New Research Aims To Uncover The ‘Personality’ Of Jobs

civil servantsWith so many people leaving a job within the first six months of starting, the problem of poor job matching is a chronic waste of time, energy and resources.  New research from the University of Melbourne suggests we can better find our dream job if we understand the ‘hidden personality’ of various roles, and therefore better match those with job seekers.

“It’s long been believed that different personalities align better with different jobs,” the researchers explain. “For example, sales roles might better suit an extraverted individual, whereas a librarian role might better suit an introverted individual. But studies have been small-scale in nature. Never before has there been such large-scale evidence of the distinctive personality profiles that occur across occupations.”

The personality of jobs

The researchers examined nearly 130,000 Twitter users who represented around 3,500 different occupations to try and determine the personality profile for those occupations across the big five personality traits of conscientiousness, openness to experience, extroversion, agreeableness and neuroticism.
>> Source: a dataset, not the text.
When SnGeS₂Se₂ (space group P2/m) is calculated with HSE06@PBE, the calculated lowest direct band-gap energy E_dir is 1.159 eV. When Ti₃Pd₃GeSi₂ (space group P6̄2m) is calculated with PET-OMat-S (machine-learned potential), the elastic tensor component C44 is 85.36 GPa, the polycrystalline Poisson's ratio ν (Hill average) is 0.327, the longitudinal sound speed in the polycrystalline material is 5.755 km/s, the transverse acoustic velocity vT in polycrystalline form is 2.916 km/s and the Debye temperature from elastic constants is 391.5 K. When Mn₂FeB₂O₆ (space group Pnnm) is calculated with DFT (r2SCAN), the net spin moment is 0.0 μ_B/atom. When GeBiSb₃Se₇ (space group P3m1) is calculated with r²SCAN+rVV10, the theoretical density is 6.231 g/cm³, the average distance from each atom to its closest neighbor is 2.822 Å, the a is 4.041 Å, the c-axis lattice parameter is 22.61 Å and the avg. 1NN shell distance (Se site) is 2.890 Å. We ran DFT (PBEsol) on Lu3CuS3Te2 (space group P-62m) and found that its me* is 0.89 mₑ. We ran TPSS on SbTe4 (space group P4/mcc) (remark: doubtful) and found that its density of states within about 0.2 eV of the Fermi energy is 0.323 states/eV per atom. We ran GW (G0W0 from PBE) on KBeSb (space group P6₃/mmc) and found that its calculated electronic band gap is 1.6 eV. We ran PET-OMat-S (machine-learned potential) on In₄SbP₃ (space group P4̄3m) (ε_biax = +0.8% in the (001) plane) and found that its mean atomic volume is 29 Å³/atom. We ran PET-OMat-S (machine-learned potential) on Fe₄Co₅Pt (space group Cmmm) (+0.5% axial strain in the [001] direction) and found that its mean atomic volume is 12 Å³/atom. We ran DFT (r2SCAN) on TaVS5 (space group I4mm) (on the lattice of TaNbS5) and found that its average distance from each atom to its closest neighbor is 2.293 Å and its ⟨dNN⟩ (V site, 5-fold coordination) is 2.304 Å. We ran DFT (PBE) on brookite TiO2 (space group Pbca) (+3% biaxial strain in the (100) plane, other dimensions held) and found that its calculated electronic band gap is 2.5 eV. Experimentally, unstrained TiO2 (brookite, Pbca) has a band gap of 3.0 eV. We ran SevenNet-l3i5+D3(BJ) (machine-learned potential) on YNiSb (space group F4̄3m) and found that its compression modulus is 109 GPa. When Ga₂B₂N₃As (space group Pmm2) is calculated with DFT (PBE), the calculated lowest direct band-gap energy E_dir is 1.441 eV. We ran DFT (PBE) on Hf₂S₃O (space group P2₁) (ε_biax = -1.6% in the (100) plane) and found that its E_strain is 4.157 meV/atom and its mean in-plane stress (negative in compression) is -2.148 GPa. We ran DFT (r2SCAN) on an isolated sheet of SnPtS₄ (constrained to the SnPtSe₄ lattice) and found that its VBM depth below vacuum is 6.6 eV. We ran DFT (PBEsol) on In₂AlNP₂ (space group P3m1) (pressurized to 4.5 GPa) and found that its mean atomic volume is 19 Å³/atom. When GaInO3 (space group R-3c) is calculated with DFT (r2SCAN) (remark: doubtful), the orientationally averaged effective hole mass (harmonic average) is 1.470 mₑ. We ran PET-OMAD-S+D3(BJ) (machine-learned potential) on Ba₂ZrTiO₆ (space group P4/mmm) (ε_biax = -1.5% in the (001) plane) and found that its mean atomic volume is 13 Å³/atom. When indium phosphide (space group P6₃mc) (constrained to the InAs lattice) is calculated with DFT (PBEsol), the lowest optical-branch frequency at the BZ center (negative for an imaginary mode) is 55.63 cm-1. We ran DFT (LDA) on rhombohedral BTO and found that its calculated electronic band gap is 2.1 eV. In the lab, BaTiO3 (P4mm) shows a band gap of 3.3 eV (n-type). We ran DFT (PBE) on SrLuAl₄Ge₄ (space group P2/m) (ε_biax = +1.6% in the (001) plane) and found that its density of states within about 0.2 eV of the Fermi energy is 0.235 states/eV per atom and its mean in-plane stress (negative in compression) is 1.791 GPa. We ran MACE-MPA-0 (machine-learned potential) on GaScO₃ (space group R3) (remark: without LO-TO splitting) and found that its highest optical phonon frequency at Γ is 626 cm-1. We ran optB88-vdW on LiNbO2 (space group P63/mmc) (+2% biaxial strain in the (11-20) plane) and found that its calculated electronic band gap is 1.5 eV. When Cd6Se5Te (space group R3) (+2% uniaxial strain along [0001]) is calculated with DFT (LDA), the average transverse strain is -0.631 %. We ran DFT (PBEsol) on Zn₅S₄Se (space group R3m) (pressurized to 12 GPa) and found that its volumetric change is -11.38 %. We ran DFT (r2SCAN) on a sheet of V3Se4S2 (on the lattice of Sn3Se4S2) and found that its net spin moment is 0.3 μ_B/atom. We ran MACE-MPA-0 (machine-learned potential) on Ba₄Sb₃ (space group I4̄3d) and found that its enthalpy of formation is -1.0 eV per atom. We ran DFT (PBEsol) on AlInN2 (space group P4/mmm) and found that its compression modulus is 212 GPa. When TaNbN₂ (space group P6̄) is calculated with RPBE, the density of states within about 0.4 eV of the Fermi energy is 0.129 states/eV per atom. We ran SevenNet-0 (machine-learned potential) on LaScO3 (space group P3m1) (remark: without LO-TO splitting) and found that its highest optical phonon frequency at Γ is 589 cm-1. We ran DFT (PBE) on Fe₃AsO₇ (space group R3m) (without spin polarization) and found that its a is 7.971 Å, its c-axis lattice parameter is 6.689 Å, its theoretical density is 4.798 g/cm³ and its average distance from each atom to its closest neighbor is 1.784 Å. We ran DFT (PBE) on ZrTi₂Si₂Ge (space group Cmmm) (pressurized to 5 GPa) and found that its longest Zr bond length in the first coordination shell is 3.000 Å and its volumetric change is -4.238 %.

The analysis found that a good many jobs appeared to group together around certain personality traits.  For instance, one such cluster seemed to consist of the various computer-related jobs, including software developers and web designers.

From this, the team utilized AI to create a ‘vocation compass’, which is basically a recommendation engine to try and match people to jobs based upon their personality.  It’s a system that was able to successfully recommend people to a profession around 70% of the time.

“Even when the system was wrong it was not too far off, pointing to professions with very similar skill sets,” the researchers contend. “For instance, it might suggest a poet becomes a fictional writer, not a petrochemical engineer.”

Job alignment

The researchers believe that a good job fit is crucial to our wellbeing, as we spend so much of our time at work.  They believe that trawling social media and the digital exhaust we leave behind us provides an opportunity to accurately match our personality to the right job with a high degree of accuracy.

They drawl parallels with finding a good romantic partner, and the way so many now turn to AI-based dating services to help them do that.  They argue that our current careers advice often provides an overly simplified view of careers.

“What if instead – as our new vocation map shows – the truth was closer to dating, where there are in fact a number of roles ideally suited for everyone?,” they say.  “By better understanding the personality dimensions of different jobs we can find more perfect matches.”

The research utilized data from Twitter for their analysis, but the authors believe that other data sources could provide equally effective matching.  Indeed, a richer data set could provide more accurate services to job seekers.

“Our analytic approach potentially provides an alternative for identifying occupations which might interest a person, as opposed to relying upon extensive self-report assessments,” the researchers conclude.  “We have created the first, detailed and evidence based multidimensional universe of the personality of careers – like the map makers of the 19th century we can always improve and evolve this over time.”